U of T’s most visible new student group, the Secular Alliance, participated in the International Campaign Against Sharia law in Canada rally held Thursday at Queen’s Park. While they couldn’t get SAC on their side, the event was heard by someone else: Premier Dalton McGuinty. Bowing to worldwide outcry, the Premier announced late yesterday that Sharia law will not be implemented in Ontario.
“I’ve come to the conclusion that the debate has gone on long enough,” he said.
“There will be no Sharia law in Ontario. There will be no religious arbitration in Ontario. There will be one law for all Ontarians.”
SA President Justin Trottier voiced his reaction to the news late last night: “I haven’t had a chance to digest it, but I’m personally thrilled…this is the first time that the SA has taken a stand and seen the government respond. It’s a real victory for human rights.”
The Secular Alliance had been prominent in the international push to outlaw Sharia.
“Cultures do not all share the same values, even at their core, and values which contravene freedom and human dignity are not to be respected,” said Trottier in his speech at Thursday’s rally. “Recognizing more than one set of values for different categories of citizens amounts to racism of the sort that was practiced against slaves, women, and minority groups for millennia. In this manner, multicultural ideology practices the very thing it seeks to eliminate.”
The SA proposed a motion for SAC to support the rally at the executive meeting August 29, but SAC’s VP External Jennifer Hassum disagreed.
“I just don’t believe that the case was made by the Secular Alliance for SAC to support this motion,” she said. “SAC has supported and will continue to support individuals’ freedom of choice to resolve their family disputes their own way, religious or otherwise.”
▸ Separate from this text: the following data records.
Simulation summary

Task: estimate the DFT-LDA result for Au4Cu3Li (I4/mmm).
Answer: average DOS within approximately ±0.2 eV of the Fermi level 0.269 states/eV per atom

Task: estimate the HSEsol+SOC result for the Au-Ni compound Au₇Ni₂ (No. 162).
Answer: average DOS within approximately ±0.2 eV of the Fermi level 0.385 states/eV per atom

Task: estimate the r2SCAN meta-GGA result for the Nb-Pt compound NbPt (No. 221).
Answer: average DOS within approximately ±0.2 eV of the Fermi level 1.455 states/eV per atom, Fermi velocity averaged over the Fermi surface 4.560 10⁵ m/s and energy per atom referenced to the Pmma structure 386.4 meV/atom

Task: estimate the TM result for Cu₂CdSnSe₄ (copper cadmium tin selenide) (No. 25) (shear strain of +1.5% between the [001] and [010] directions).
Answer: average DOS within approximately ±0.2 eV of the Fermi level 0.076 states/eV per atom

Task: estimate the r2SCAN meta-GGA result for Au2AgSb (P4/mmm) (remark: doubtful).
Answer: average DOS within approximately ±0.2 eV of the Fermi level 0.352 states/eV per atom

Q: What does WC give for the Ni-Ag-In compound Ni₃AgIn₄ (No. 229) (shear strain of +2.25% between the [001] and [110] directions)?
A: The average DOS within approximately ±0.2 eV of the Fermi level is 0.375 states/eV per atom, the E(ε) − E(0) is 1.225 meV/atom and the tangential stress is 1.169 GPa.

Q: What does HSE06 hybrid DFT give for the Pt-Li compound PtLi₇ (No. 225) (+3% (001) biaxial strain, out-of-plane dimension fixed) (remark: doubtful: the k-mesh, or the interpolation on it, may be too coarse)?
A: The average DOS within approximately ±0.2 eV of the Fermi level is 0.263 states/eV per atom.

Task: estimate the WC result for Rh4CuAl5 (P4/mmm) (-1.2% biaxial strain in the (001) plane) (remark: doubtful).
Answer: average DOS within approximately ±0.2 eV of the Fermi level 0.229 states/eV per atom

Q: What does DFT (PBEsol) give for the Co-Pd compound Co₂Pd₃ (No. 12)?
A: The average DOS within approximately ±0.2 eV of the Fermi level is 1.047 states/eV per atom, the spin polarization near EF is -77.18 % and the largest single-site spin moment (m_max) is 1.986 Bohr magnetons.

Q: What does rMS-RPBEl give for PtTa2Te6 (P-1)?
A: The average DOS within approximately ±0.2 eV of the Fermi level is 0.445 states/eV per atom.

Q: What does mBEEF give for ZrRu5Si4 (P4/mmm)?
A: The average DOS within approximately ±0.2 eV of the Fermi level is 0.354 states/eV per atom.

Task: estimate the r2SCAN meta-GGA result for Zr₃O (zirconium oxide) (No. 182) (+1.5% (112̄0) biaxial strain).
Answer: average DOS within approximately ±0.2 eV of the Fermi level 0.653 states/eV per atom, E(ε) − E(0) 4.850 meV/atom and mean in-plane normal stress in the tension-positive convention 2.849 GPa

Task: estimate the TPSS result for CsRbAuBr4 (Pmmm).
Answer: average DOS within approximately ±0.2 eV of the Fermi level 0.455 states/eV per atom

Q: What does HSE06 hybrid DFT give for IrPd3 (Pm-3m)?
A: The average DOS within approximately ±0.2 eV of the Fermi level is 0.717 states/eV per atom.

Q: What does HSE03 give for the Ti-Pd compound Ti₃Pd₅ (No. 123) (+2.4% [100] uniaxial strain)?
A: The average DOS within approximately ±0.2 eV of the Fermi level is 0.521 states/eV per atom, the E(ε) − E(0) is 1.329 meV/atom and the longitudinal stress in uniaxial tension (+) or compression (−) is 1.149 GPa.

Q: What does DFT (PBEsol) give for LiHf₂Cl₆ (lithium hafnium chloride) (No. 162) (at 1.5 GPa)?
A: The average DOS within approximately ±0.2 eV of the Fermi level is 0.741 states/eV per atom.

Simulation summary

With HSEsol, we obtain for LaFe2Ge2 in I4/mmm (+1.6% uniaxial strain along [100]) a density of states within about 0.2 eV of the Fermi energy of 0.307 states/eV per atom, a strain energy of 2.852 meV atom⁻¹ and a uniaxial stress σ (positive in tension) of 3.650 GPa.
With r²SCAN+D3(BJ)-ATM, we obtain for Ag₂PdY₃ in P4/mmm a density of states within about 0.2 eV of the Fermi energy of 0.667 states/eV per atom.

Trottier dismissed SAC’s decision to not support the rally as playing politics. “SAC has always been very politically active. Through their policy book, which condemns the Iraq war, they funded a trip to protest the Republican convention. If SAC can take issue with another country’s war halfway around the world, surely a human rights issue right here in this very city should be at least within SAC’s scope to examine.”
The strong media presence at last Thursday’s demonstration highlighted this issue’s hot-button nature. The group presented over a dozen speakers, many of whom came from countries with courts governed by Sharia law. They pleaded Premier Dalton McGuinty to repeal the Family Law portion of the 1991 Arbitration Act, which allows legally binding faith-based arbitration of some civil disputes.
Mahmood Ahmadi, spokesperson of the Federation of Iranian Refugees, spoke out emotionally. “Open your eyes,” Ahmadi said. “It’s not only in Iran, Iraq, or Afghanistan that political Islamists are attacking our secular system, but here in the West, here in Canada. The leader of Ontario’s Government is attacking our secularism. Shame on you, Mr. McGuinty.”
The event drew nearly 300 people, and was held in six other Canadian cities, as well as London, England, Amsterdam, and Paris. The group warned the Premier that any movement backwards in the struggle for women’s rights in Ontario will have dire consequences for the Liberals in the next election.
“I’m so happy, I’m dancing. This is the biggest victory we’ve had. Now that faith-based arbitration is illegal, we want the government to enforce it. No imam has been arrested for performing polygamous marriages, for example,” said rally coordinator Homa Arjomand.
McGuinty promised his Liberal government would introduce legislation “as soon as possible” to outlaw such arbitrations in Ontario in his statement yesterday.
Mubin Sheikh of the Noor Mosque accused protesters of racism Thursday for condemning Sharia.
“The government has already made it clear that it is ok to intervene when matters of religion go too far, and they are not labeled racists,” responded Trottier.